“The Three Musketeers.”
Silent film fest honors another era.
Now hear this (or don’t!). Are you tired of big-budget blockbusters that beat you into submission with loud noises and constant chatter, all sound and fury but in the end, they signify nothing? The San Francisco Silent Film Festival celebrates the days before cacophonous movie explosions and blaring soundtracks with screenings of classic pre-talkies like Body and Soul, The Three Musketeers, and Harold Lloyd’s The Freshman (though not the one with the Komodo dragon).
After an opening night party on the top-floor loft of the historic McRoskey Mattress Company building at 1687 Market St., all screenings will be held at San Francisco’s Castro Theatre. Sci-fi fans will especially thrill to see The Lost World, an early adaptation of the Arthur Conan Doyle book about adventurers exploring a prehistoric jungle full of stop-motion dinosaurs created by special effects pioneer Willis O’Brien.

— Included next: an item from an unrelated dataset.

Values estimated by a neural network for possibly hypothetical materials (not first-principles results).

With ML-DFT (r2SCAN), we obtain for MgBe3Te4 (P-43m) (remark: without LO-TO splitting) a highest phonon wavenumber at q = 0 (without LO–TO splitting) of 476 cm-1. With ML-r²SCAN+U, we obtain for BaCoSe2O6 (No. 15) (remark: without LO-TO splitting) a highest phonon wavenumber at q = 0 (without LO–TO splitting) of 852 cm-1. Calculations on Pb7ZrO16 (No. 71) with ML-hybrid DFT (HSE06) (remark: without LO-TO splitting) yield a highest phonon wavenumber at q = 0 (without LO–TO splitting) of 698 cm-1. Calculations on AuPtSc3Zr3C8 (No. 71) with ML-DFT (r2SCAN) (remark: without LO-TO splitting) yield a highest phonon wavenumber at q = 0 (without LO–TO splitting) of 1158 cm-1. With ML-DFT (r2SCAN), we obtain for Rb2BiF5 (Pnma) (remark: without LO-TO splitting) a highest phonon wavenumber at q = 0 (without LO–TO splitting) of 440 cm-1. Calculations on Zr2Y2O4NI3 (No. 11) with ML-r²SCAN+rVV10 (remark: without LO-TO splitting) yield a highest phonon wavenumber at q = 0 (without LO–TO splitting) of 789 cm-1. With ML-DFT (r2SCAN), we obtain for SnHgAg2Te2S2 (No. 8) (remark: without LO-TO splitting) a highest phonon wavenumber at q = 0 (without LO–TO splitting) of 317 cm-1. With ML-DFT (r2SCAN), we obtain for H3PO4 (R3) (remark: without LO-TO splitting) a highest phonon wavenumber at q = 0 (without LO–TO splitting) of 3196 cm-1. Calculations on ordered SrIn0.5Al0.5 (No. 38) with ML-DFT (r2SCAN) (remark: without LO-TO splitting) yield a highest phonon wavenumber at q = 0 (without LO–TO splitting) of 253 cm-1. Calculations on CuLaSrTlO5 (No. 63) with ML-DFT (r2SCAN) (remark: without LO-TO splitting) yield a highest phonon wavenumber at q = 0 (without LO–TO splitting) of 606 cm-1. Calculations on InCa2O3Br (No. 129) with ML-DFT (r2SCAN) (remark: without LO-TO splitting) yield a highest phonon wavenumber at q = 0 (without LO–TO splitting) of 648 cm-1. With ML-r²SCAN+U, we obtain for CrSrLiF6 (No. 163) (remark: without LO-TO splitting) a highest phonon wavenumber at q = 0 (without LO–TO splitting) of 596 cm-1. Calculations on Ti2Sr2BaH14 (No. 139) with ML-DFT (r2SCAN) (remark: without LO-TO splitting) yield a highest phonon wavenumber at q = 0 (without LO–TO splitting) of 1576 cm-1. Calculations on Mg3Ca3SbO8 (No. 88) with ML-DFT (r2SCAN) (remark: without LO-TO splitting) yield a highest phonon wavenumber at q = 0 (without LO–TO splitting) of 611 cm-1. With ML-r²SCAN+U, we obtain for Ca9Al8Cu3Si12O48 (Ia-3d) (remark: without LO-TO splitting) a highest phonon wavenumber at q = 0 (without LO–TO splitting) of 1052 cm-1. Calculations on Ag4P2Se7 (C2/c) with ML-DFT (r2SCAN) (remark: without LO-TO splitting) yield a highest phonon wavenumber at q = 0 (without LO–TO splitting) of 449 cm-1. With ML-r²SCAN+U, we obtain for NiZn2SeO6 (No. 146) (remark: without LO-TO splitting) a highest phonon wavenumber at q = 0 (without LO–TO splitting) of 710 cm-1. With ML-DFT (r2SCAN), we obtain for HfGe4O10 (No. 58) (remark: without LO-TO splitting) a highest phonon wavenumber at q = 0 (without LO–TO splitting) of 871 cm-1. Calculations on PuInSc2O8 (No. 65) with ML-DFT (r2SCAN) (remark: without LO-TO splitting) yield a highest phonon wavenumber at q = 0 (without LO–TO splitting) of 752 cm-1. With ML-DFT (r2SCAN), we obtain for NaPbAs3O9 (P-1) (remark: without LO-TO splitting) a highest phonon wavenumber at q = 0 (without LO–TO splitting) of 946 cm-1. Calculations on V3P4 (R3m) with ML-DFT (r2SCAN) (remark: without LO-TO splitting) yield a highest phonon wavenumber at q = 0 (without LO–TO splitting) of 451 cm-1. Calculations on Sr2BN2H (No. 62) with ML-DFT (r2SCAN) (remark: without LO-TO splitting) yield a highest phonon wavenumber at q = 0 (without LO–TO splitting) of 1950 cm-1. With ML-r²SCAN+U+rVV10, we obtain for KTl2TiBr6 (P21) (remark: without LO-TO splitting) a highest phonon wavenumber at q = 0 (without LO–TO splitting) of 247 cm-1. Calculations on Cd3PI3 (Pm) with ML-r²SCANh (remark: without LO-TO splitting) yield a highest phonon wavenumber at q = 0 (without LO–TO splitting) of 344 cm-1. With ML-r²SCAN+rVV10, we obtain for SnZnCu2Te2Se2 (No. 5) (remark: without LO-TO splitting) a highest phonon wavenumber at q = 0 (without LO–TO splitting) of 215 cm-1. Calculations on Ag3Sc5 (No. 140) with ML-DFT (r2SCAN) (remark: without LO-TO splitting) yield a highest phonon wavenumber at q = 0 (without LO–TO splitting) of 247 cm-1. With ML-r²SCAN+U, we obtain for FeIn2FO6 (No. 146) (remark: without LO-TO splitting) a highest phonon wavenumber at q = 0 (without LO–TO splitting) of 706 cm-1. With ML-DFT (r2SCAN), we obtain for Zn2GeS4 (No. 121) (remark: without LO-TO splitting) a highest phonon wavenumber at q = 0 (without LO–TO splitting) of 389 cm-1. Calculations on CuAsTeSe (R3m) with ML-HSEsol (remark: without LO-TO splitting) yield a highest phonon wavenumber at q = 0 (without LO–TO splitting) of 234 cm-1. With ML-r²SCANh, we obtain for HgLaO2Cl (No. 11) (remark: without LO-TO splitting) a highest phonon wavenumber at q = 0 (without LO–TO splitting) of 589 cm-1. With ML-DFT (r2SCAN), we obtain for KZn3AlSi3O10(OH)2 (P1) (remark: without LO-TO splitting) a highest phonon wavenumber at q = 0 (without LO–TO splitting) of 3730 cm-1. Calculations on MgScGaS4 (P2/c) with ML-DFT (r2SCAN) (remark: without LO-TO splitting) yield a highest phonon wavenumber at q = 0 (without LO–TO splitting) of 403 cm-1.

Most exciting this year will be the world premiere of Silence, a rediscovered Cecil B. DeMille production thought lost. In 1926, the Motion Picture News proclaimed Silence to be “a mighty drama that held the New York audiences spellbound.” Let’s see if it holds up.
June 1-4, screening times vary, $15-$25 per film. Castro Theatre, 429 Castro St., San Francisco, SilentFilm.org.
Published online on May 25, 2017 at 8:00 a.m.